You can put whatever you want into granola. Some varieites at the store had yogurt chips, coconut flakes and chocolate chips.  Some were as pricey as almonds or pecans per pound and none were actually in "frugal" territory.   If you have raisin, cranberries, or any kind of dried fruit, you can use it. Pistaschios and almonds?  Go for it.  I cut up dried nectarines and added banana chips that I had leftover from our Thanksgiving trip to Pismo Beach last year.  

I found pumpkin and sunflower seeds in the freezer.  I didn't use them all, but I made a note about them, so I can use them in future recipes.

I'm learning is more about how to not spend and how to look for bargains rather than clipping coupons.  Add a bit of soymilk, a cut banana and you've got a better cereal than any packaged cereal.  My local grocery store sells cut bananas for 37 cents a pound and often you can find cut organic bananas tossed in with the non organic bananas--anything for 37 cents.  It's quite a bargain for the organic label.

(Makes about 7 cups)

1 cup honey
1/4 cup canola oil
1 teaspoon vanilla
1 1/2 cups chopped walnuts, pecans or almonds
5 cups rolled oats
1/2 cup sunflower seeds
1/2 cup pumpkin seeds
1/4 cup whole wheat flour
1 teaspoon sea salt
1 teaspoon cinnamon
1 cup dried chopped fruit (apples, apricots, pears--no raisins)

1. Preheat oven to 350F. Mix wet ingredients together in a saucepan. Heat gently until well combined and very liquid.

2. Combine nuts, oats, sunflower and pumpkin seeds, flour, sea salt and cinnamon, while wet ingredients cook.
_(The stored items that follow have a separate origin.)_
Computed values

## ZrTi3Si2Ge2 in Pm, +0.8% biaxial strain in the (010) plane
MACE-MPA-0 (machine-learned potential) results
energy relative to the unstrained cell: 1.709 meV/atom
mean in-plane stress, positive in tension: 2.091 GPa

## MoSeTe in #187, [11-20], [0001] shear strain component = +4.5%
optB88-vdW results
energy relative to the unstrained cell: 1.839 meV/atom
shear stress: 0.506 GPa

## CrNaTeS4 in #10, -4.5% [010] uniaxial strain, lateral dimensions fixed
SevenNet-0 (machine-learned potential) results
energy relative to the unstrained cell: 8.700 meV/atom
uniaxial stress, positive in tension: -2.675 GPa

## Mo3WS6Se2 in #25, [100], [001] shear strain component = +3.6%
PET-MAD-S 1.6+D3(BJ) (machine-learned potential) results
energy relative to the unstrained cell: 6.108 meV/atom
shear stress: 2.994 GPa

## V3Bi3N8 in #6, uniaxial [100] strain of -2.4%
PBE results
energy relative to the unstrained cell: 1.681 meV/atom
uniaxial stress, positive in tension: -1.114 GPa

## SnSi4C5 in R3m, +1.5% biaxial strain in the (0001) plane
PBE results
energy relative to the unstrained cell: 7.496 meV/atom
mean in-plane stress, positive in tension: 6.806 GPa

## ordered Mg0.5Zn0.5O in #123, uniaxial [100] strain of -1%
PBE results
energy relative to the unstrained cell: 0.742 meV/atom
uniaxial stress, positive in tension: -2.378 GPa

## Mg3SnSi2N6 in P31m, +2% biaxial strain in the (11-20) plane, other dimensions held
PET-OMAD-S (machine-learned potential) results
energy relative to the unstrained cell: 9.484 meV/atom
mean in-plane stress, positive in tension: 6.183 GPa

## Mg4Zn3O7 in R3m, +0.5% biaxial strain in the (0001) plane
rigid-ion Morse (force field) results
energy relative to the unstrained cell: 0.527 meV/atom
mean in-plane stress, positive in tension: 1.791 GPa

## GeSi3O8 in P3, -1% biaxial strain in the (0001) plane
rigid-ion Morse (force field) results
energy relative to the unstrained cell: 1.509 meV/atom
mean in-plane stress, positive in tension: -1.365 GPa

## matlockite (PbFCl) in P4/nmm, +3% biaxial strain in the (001) plane, other dimensions held
SevenNet-l3i5 (machine-learned potential) results
energy relative to the unstrained cell: 11.23 meV/atom
mean in-plane stress, positive in tension: 2.698 GPa

## CrMoS4 in #187, (0001)-plane biaxial strain: +1.2%
SevenNet-0+D3(BJ) (machine-learned potential) results
energy relative to the unstrained cell: 3.272 meV/atom
mean in-plane stress, positive in tension: 2.584 GPa

## ordered Hg0.5Zn0.5S in #8, (010)-plane biaxial strain: -0.75%
SevenNet-l3i5 (machine-learned potential) results
energy relative to the unstrained cell: 0.698 meV/atom
mean in-plane stress, positive in tension: -0.632 GPa

## Sn2HfGeO8 in #47, (100)-plane biaxial strain: -0.8%
PBEsol results
energy relative to the unstrained cell: 1.544 meV/atom
mean in-plane stress, positive in tension: -2.684 GPa

## ZnCd2S2Se in #44, (010)-plane biaxial strain: -0.8%
PBEsol results
energy relative to the unstrained cell: 1.050 meV/atom
mean in-plane stress, positive in tension: -0.789 GPa

## ordered Ga0.25Al0.75As in #38, (100)-plane biaxial strain: -1.2%
GFN1-xTB (tight binding) results
energy relative to the unstrained cell: 2.354 meV/atom
mean in-plane stress, positive in tension: -1.408 GPa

3. Pour honey-maple syrup mixture over oat-nut mixture. Spread on baking sheets, and bake for 15 minutes. Stir gently, then return to oven for another 15 to 20 minutes. Mixture should be lightly browned. Allow to cool completely before transferring to a bowl. Not stirring encourages plenty of big clumps. Carefully mix in dried fruit.

4. Enjoy for breakfast, snacks or as a topping for coconut sorbet.